Surin, who helped Canada’s relay team upset their American rivals to win the gold during the 1996 Atlanta games, is seeking C$90,000 ($68,576.65) for the unauthorized use of the name from the North American and Canadian divisions of the sportswear maker, according to allegations in a recent court filing.
Surin could change that amount, the filing said, since he does not know how many shoes were sold, or the amount of revenue they generated for Puma.
He also asked the court to order Puma to stop promoting the “Cell Surin” line of clothing and shoes.
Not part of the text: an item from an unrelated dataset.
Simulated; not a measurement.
{"formula": "CoGaCrO4", "space_group": "P4_122", "property": "phonon spectrum", "method": {"name": "harmonic phonons by finite displacements in r²SCAN+U", "program": "The DFT code for the forces and phonopy 4.13 for the interpolation, with our own scripts for the force constants and sums", "known_error": "In our tests of r²SCAN on magnetic insulators, mostly with a U, the highest optical frequency at Γ, without any longitudinal shift, was typically 1% from the measured one and at worst 35% (17 crystals), and the entropy, which lacks the spins' part, up to 22% too low (4)."}, "notes": ["The force constants are from frozen waves at 6 distinct wavevectors, on a superlattice that is at least 11 Å across.", "The LO–TO splitting is from Born charges and ε∞ found by perturbation theory with PBEsol+U, on the crystal as relaxed in PBEsol+U, with a U of 3.32 eV on Co and 2.8 eV on Cr, so the longitudinal modes and the highest frequency are less sure than the rest.", "The sums over the modes are given whether or not the crystal survives to each temperature, and leave out anharmonicity, thermal expansion and the spins' part.", "The forces are those of its calculated ferrimagnetic order at 0 K.", "An instability between the calculated wavevectors could be missed, as could a weak one to a uniform strain.", "The Debye temperature is that of a Debye spectrum with the same mean frequency, and can lie far from the usual one, which rests on the sound waves.", "The dispersion's lines are in the reciprocal axes of the conventional cell, and run from Γ up to the wave that doubles the primitive cell. A point with * is interpolated, which is least sure for the lowest branches, and can make a real mode imaginary. At ζ = 0 the longitudinal modes have their shift for that direction.", "The remaining notes are on the crystal's structure and ground state.", "In our tests on oxides, the gap in r²SCAN with a U missed measured ones by 0.5 eV on average, and was about as often too wide as too narrow.", "r²SCAN+U can choose the wrong magnetic order, or give one to a crystal that really has none."], "structure": {"cell": {"a": 5.915, "c": 8.361}, "sites": [["Co", "4c", 0.2515, 0.2515, 0.375], ["Ga", "4a", 0, 0.2482, 0], ["Cr", "4b", 0.5, 0.2484, 0], ["O", "8d", 0.0223, 0.2488, 0.7625], ["O", "8d", 0.249, 0.4741, 0.9883]], "relaxed_in": "r²SCAN+U (U = 2.3 eV on Co and 1 eV on Cr)", "starting_structure": "a calculated one from the Open Quantum Materials Database"}, "values": {"has_imaginary_modes": false, "highest_frequency_cm-1": 693, "optical_frequencies_at_gamma_cm-1": [131, 134, 136, 137, 157, 157, 170, 182, 189, 189, 189, 195, 196, 196, 196, 201, 201, 221, 221, 239, 249, 249, 249, 259, 285, 287, 298, 330, 330, 337, 350, 350, 356, 371, 371, 371, 374, 400, 400, 405, 407, 417, 430, 433, 433, 434, 447, 447, 447, 460, 467, 469, 469, 481, 481, 489, 495, 498, 498, 514, 517, 541, 552, 555, 555, 557, 561, 568, 572, 572, 572, 578, 595, 595, 595, 638, 638, 668, 668, 668, 693], "frequencies_at_zone_boundary_cm-1": {"Z": [82, 82, 83, 83, 133, 133, 148, 148, 158, 158, 181, 181, 187, 187, 192, 192, 197, 197, 200, 200, 216, 216, 220, 220, 248, 248, 277, 277, 327, 327, 329, 329, 341, 341, 352, 352, 368, 368, 384, 384, 389, 389, 420, 420, 426, 426, 433, 433, 443, 443, 452, 452, 454, 454, 472, 472, 488, 488, 498, 498, 513, 513, 519, 519, 531, 531, 543, 543, 569, 569, 570, 570, 587, 587, 588, 588, 614, 614, 661, 661, 671, 671, 687, 687], "X": [90, 92, 112, 120, 139, 145, 155, 156, 159, 169, 179, 182, 183, 192, 192, 194, 199, 200, 209, 210, 216, 220, 230, 232, 264, 268, 275, 288, 301, 308, 318, 322, 332, 348, 351, 366, 369, 379, 380, 380, 396, 400, 403, 403, 416, 423, 427, 437, 439, 444, 444, 457, 462, 463, 472, 477, 483, 485, 486, 504, 509, 516, 520, 533, 536, 537, 549, 552, 555, 561, 573, 575, 579, 581, 582, 586, 621, 628, 654, 664, 667, 674, 683, 685], "R": [96, 96, 100, 100, 135, 135, 136, 136, 156, 156, 182, 182, 187, 187, 192, 192, 214, 214, 226, 226, 229, 229, 247, 247, 264, 264, 274, 274, 284, 284, 324, 324, 334, 334, 361, 361, 378, 378, 385, 385, 399, 399, 407, 407, 419, 419, 425, 425, 439, 439, 444, 444, 457, 457, 472, 472, 493, 493, 497, 497, 514, 514, 518, 518, 528, 528, 555, 555, 563, 563, 574, 574, 580, 580, 582, 582, 627, 627, 649, 649, 683, 683, 685, 685], "M": [126, 128, 133, 133, 136, 136, 145, 145, 182, 184, 185, 185, 191, 193, 196, 196, 202, 215, 215, 224, 243, 243, 251, 255, 258, 267, 267, 269, 282, 289, 289, 292, 336, 356, 356, 362, 374, 374, 384, 390, 399, 400, 400, 405, 406, 430, 430, 431, 441, 443, 443, 447, 457, 475, 475, 477, 480, 480, 490, 494, 540, 541, 547, 548, 548, 551, 551, 558, 562, 562, 563, 566, 570, 570, 570, 574, 633, 638, 638, 644, 661, 668, 668, 676], "A": [134, 134, 135, 135, 147, 147, 154, 154, 171, 171, 173, 173, 187, 187, 189, 189, 202, 202, 221, 221, 250, 250, 252, 252, 265, 265, 278, 278, 280, 280, 309, 309, 325, 325, 364, 364, 375, 375, 377, 377, 391, 391, 420, 420, 421, 421, 428, 428, 438, 438, 454, 454, 464, 464, 467, 467, 485, 485, 489, 489, 534, 534, 540, 540, 555, 555, 555, 555, 565, 565, 565, 565, 568, 568, 571, 571, 635, 635, 651, 651, 663, 663, 673, 673]}, "dispersion_cm-1": {"(ζ, 0, 0)": {"ζ = 0": [0, 0, 0, 131, 134, 136, 137, 157, 157, 170, 182, 189, 189, 190, 195, 196, 196, 196, 201, 203, 221, 223, 239, 249, 249, 249, 259, 285, 287, 298, 330, 337, 344, 350, 350, 357, 371, 371, 371, 374, 400, 403, 405, 407, 417, 430, 433, 434, 434, 447, 447, 460, 467, 469, 469, 475, 481, 489, 495, 497, 497, 514, 517, 522, 541, 552, 555, 557, 558, 561, 568, 572, 572, 578, 595, 595, 595, 636, 638, 664, 668, 668, 673, 693], "ζ = 1/4*": [45, 61, 103, 125, 135, 141, 147, 156, 160, 167, 176, 181, 186, 191, 192, 193, 196, 201, 205, 210, 211, 218, 236, 250, 258, 262, 274, 276, 294, 295, 330, 334, 336, 351, 353, 361, 368, 371, 375, 381, 398, 403, 403, 410, 410, 427, 432, 433, 436, 443, 447, 458, 467, 470, 471, 476, 479, 483, 490, 500, 502, 516, 519, 526, 537, 547, 549, 553, 563, 565, 568, 571, 574, 576, 592, 592, 607, 633, 652, 661, 667, 669, 676, 691], "ζ = 1/2": [90, 92, 112, 120, 139, 145, 155, 156, 159, 169, 179, 182, 183, 192, 192, 194, 199, 200, 209, 210, 216, 220, 230, 232, 264, 268, 275, 288, 301, 308, 318, 322, 332, 348, 351, 366, 369, 379, 380, 380, 396, 400, 403, 403, 416, 423, 427, 437, 439, 444, 444, 457, 462, 463, 472, 477, 483, 485, 486, 504, 509, 516, 520, 533, 536, 537, 549, 552, 555, 561, 573, 575, 579, 581, 582, 586, 621, 628, 654, 664, 667, 674, 683, 685]}, "(ζ, ζ, 0)": {"ζ = 0": [0, 0, 0, 131, 134, 136, 137, 157, 157, 170, 182, 189, 189, 190, 195, 196, 196, 196, 201, 203, 221, 223, 239, 249, 249, 249, 259, 285, 287, 298, 330, 337, 344, 350, 350, 357, 371, 371, 371, 374, 400, 403, 405, 407, 417, 430, 433, 434, 434, 447, 447, 460, 467, 469, 469, 475, 481, 489, 495, 497, 497, 514, 517, 522, 541, 552, 555, 557, 558, 561, 568, 572, 572, 578, 595, 595, 595, 636, 638, 664, 668, 668, 673, 693], "ζ = 1/4*": [82, 83, 135, 135, 140, 140, 142, 153, 164, 170, 178, 181, 182, 184, 193, 195, 199, 203, 206, 210, 214, 217, 248, 255, 263, 265, 268, 276, 285, 293, 321, 325, 342, 354, 357, 362, 363, 375, 381, 387, 400, 400, 402, 407, 409, 429, 429, 433, 436, 439, 448, 454, 465, 471, 472, 474, 479, 482, 490, 508, 511, 512, 524, 534, 538, 550, 554, 555, 564, 564, 565, 569, 570, 575, 588, 590, 615, 642, 644, 659, 664, 668, 672, 688], "ζ = 1/2": [126, 128, 133, 133, 136, 136, 145, 145, 182, 184, 185, 185, 191, 193, 196, 196, 202, 215, 215, 224, 243, 243, 251, 255, 258, 267, 267, 269, 282, 289, 289, 292, 336, 356, 356, 362, 374, 374, 384, 390, 399, 400, 400, 405, 406, 430, 430, 431, 441, 443, 443, 447, 457, 475, 475, 477, 480, 480, 490, 494, 540, 541, 547, 548, 548, 551, 551, 558, 562, 562, 563, 566, 570, 570, 570, 574, 633, 638, 638, 644, 661, 668, 668, 676]}, "(0, 0, ζ)": {"ζ = 0": [0, 0, 0, 131, 134, 137, 137, 157, 157, 170, 182, 189, 189, 189, 196, 196, 196, 197, 201, 201, 221, 221, 239, 249, 249, 249, 267, 285, 287, 298, 330, 330, 338, 350, 350, 358, 371, 371, 371, 374, 400, 400, 405, 417, 424, 430, 433, 433, 434, 447, 447, 452, 460, 469, 469, 481, 481, 489, 495, 497, 497, 514, 517, 528, 545, 552, 555, 555, 557, 561, 568, 572, 572, 572, 595, 595, 595, 638, 638, 667, 668, 668, 668, 693], "ζ = 1/4*": [43, 43, 69, 113, 115, 142, 149, 153, 158, 174, 184, 186, 188, 191, 192, 192, 196, 196, 199, 201, 207, 217, 234, 237, 238, 258, 272, 274, 310, 314, 326, 336, 337, 343, 356, 361, 363, 371, 377, 378, 391, 400, 410, 421, 426, 426, 428, 439, 439, 444, 450, 452, 456, 458, 474, 482, 482, 487, 493, 499, 507, 509, 521, 530, 533, 536, 544, 553, 566, 567, 571, 572, 576, 578, 593, 593, 601, 626, 657, 660, 666, 670, 679, 692], "ζ = 1/2": [82, 82, 83, 83, 133, 133, 148, 148, 158, 158, 181, 181, 187, 187, 192, 192, 197, 197, 200, 200, 216, 216, 220, 220, 248, 248, 277, 277, 327, 327, 329, 329, 341, 341, 352, 352, 368, 368, 384, 384, 389, 389, 420, 420, 426, 426, 433, 433, 443, 443, 452, 452, 454, 454, 472, 472, 488, 488, 498, 498, 513, 513, 519, 519, 531, 531, 543, 543, 569, 569, 570, 570, 587, 587, 588, 588, 614, 614, 661, 661, 671, 671, 687, 687]}}, "density_of_states": {"bin_width_cm-1": 40, "percent_of_modes": [0, 1, 3, 7, 10, 7, 6, 4, 5, 8, 9, 8, 7, 8, 9, 2, 6, 2]}, "mean_frequency_cm-1": 386, "mean_frequency_by_element_cm-1": {"Co": 214, "Ga": 236, "Cr": 328, "O": 482}, "debye_temperature_of_the_mean_frequency_K": 741, "widest_gap_cm-1": 0, "zero_point_energy_meV_per_atom": 71.9, "vibrational_free_energy_meV_per_atom": {"50 K": 72, "100 K": 71, "200 K": 65, "298 K": 51, "600 K": -24, "1000 K": -179}, "vibrational_entropy_J_per_K_mol_atoms": {"50 K": 0.5, "100 K": 2.9, "200 K": 9.6, "298 K": 16.1, "600 K": 30.9, "1000 K": 43.0}, "isochoric_heat_capacity_J_per_K_mol_atoms": {"50 K": 1.5, "100 K": 5.9, "200 K": 13.9, "298 K": 18.5, "600 K": 23.0, "1000 K": 24.2}, "isochoric_specific_heat_at_298_K_J_per_g_K": 0.528, "mean_on_site_force_constant_N_per_m": {"Co": 190, "Ga": 278, "Cr": 387, "O": 234}, "rms_displacement_along_one_axis_at_298_K_Å": {"Co": 0.067, "Ga": 0.061, "Cr": 0.056, "O": 0.067}, "rms_displacement_along_one_axis_at_0_K_Å": {"Co": 0.039, "Ga": 0.035, "Cr": 0.035, "O": 0.05}, "rms_displacement_by_axis_at_298_K_Å": {"Co": {"c": 0.067, "perpendicular to c": 0.067}, "Ga": {"c": 0.062, "perpendicular to c": 0.061}, "Cr": {"c": 0.056, "perpendicular to c": 0.056}, "O": {"c": 0.067, "perpendicular to c": 0.067}}}, "ground_state": {"method": "r²SCAN+U", "program": "dft", "energy_above_hull_meV_per_atom": 2, "magnetic_order": "ferrimagnetic"}, "notes_on_the_results": {"notes": ["The optical frequencies at Γ are without the shift of the longitudinal modes, which takes none above the highest.", "The zone's boundary is listed only where a wave doubles the cell. The softest mode there has 31% of its kinetic energy on Ga, 28% on Co, 23% on O and 19% on Cr, and moves the atoms mostly perpendicular to c.", "The spectrum has no gap wider than 6 cm⁻¹."]}, "run_times": {"this_property": ["r²SCAN+U single point (28 atoms, 64 k-points, spin-polarised): 51 s on 4 vCPUs (AMD EPYC).", "r²SCAN+U single point, 100 runs (spin-polarised): from 32 s (28 atoms, 64 k-points) to 2.9 min (56 atoms, 32 k-points) on 16 vCPUs, summing to 2.1 h.", "PBEsol+U single point, 3 runs (28 atoms, spin-polarised): from 18 s (36 k-points) to 60 s (150 k-points) on 4 vCPUs (AMD EPYC), summing to 1.8 min.", "PBEsol+U search for the lowest filling of the orbitals (28 atoms, 8 k-points, spin-polarised, light settings): 40 s on 4 vCPUs (AMD EPYC).", "PBEsol+U relaxation (28 atoms, 36 k-points, spin-polarised, 5 steps): 18 s on 16 vCPUs (AMD EPYC).", "PBEsol+U single point with band energies, 3 runs (28 atoms, 150 k-points, spin-polarised): from 31 s (bands at 47 k-points) to 38 s (bands at 66 k-points) on 16 vCPUs (AMD EPYC), summing to 1.7 min.", "PBEsol+U DFPT permittivity and Born charges with their ground state (28 atoms, 64 k-points, further k-points of its own for the field's response, spin-polarised): 47 s on 16 vCPUs (AMD EPYC).", "phonopy, phonon spectrum and thermal properties from given force constants (28 atoms): 7 s on 4 vCPUs (Intel Xeon).", "phonopy, phonon density of states from given force constants (28 atoms): 2 s on 4 vCPUs (Intel Xeon).", "phonopy, phonon dispersion from given force constants (28 atoms): 2 s on 4 vCPUs (Intel Xeon).", "Together these used 34 vCPU-hours."]}}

Surin, 49, who sells his own line of sports clothing and runs a charitable foundation in Canada, learned about the shoes in June 2015, and contacted Puma, which had never been in touch with him about the sneakers, the filing said. Surin, who is represented by Canadian law firm Lavery de Billy, argued in the filing that the word “surin” doesn’t exist in English, while it means “knife” or “blade” in French.
He said in the filing that the shoes were promoted under the slogan: “you move fast.”
“The use of the word ‘Surin’ by Puma created a confusion that would leave one to think that Surin is endorsing Puma along with the product,” the French-language filing said. “Surin was contacted by people who believed that Puma’s commercialization of ‘Cell Surin’ was being done in connection with Surin.”
Puma sponsors Jamaican sprinter and 100-meter world record holder Usain Bolt, who will compete during the Rio Olympics.
Surin is also in Rio de Janeiro, where he is serving as a track and field commentator for a Canadian TV network.
A Puma representative was not immediately available for comment on Tuesday.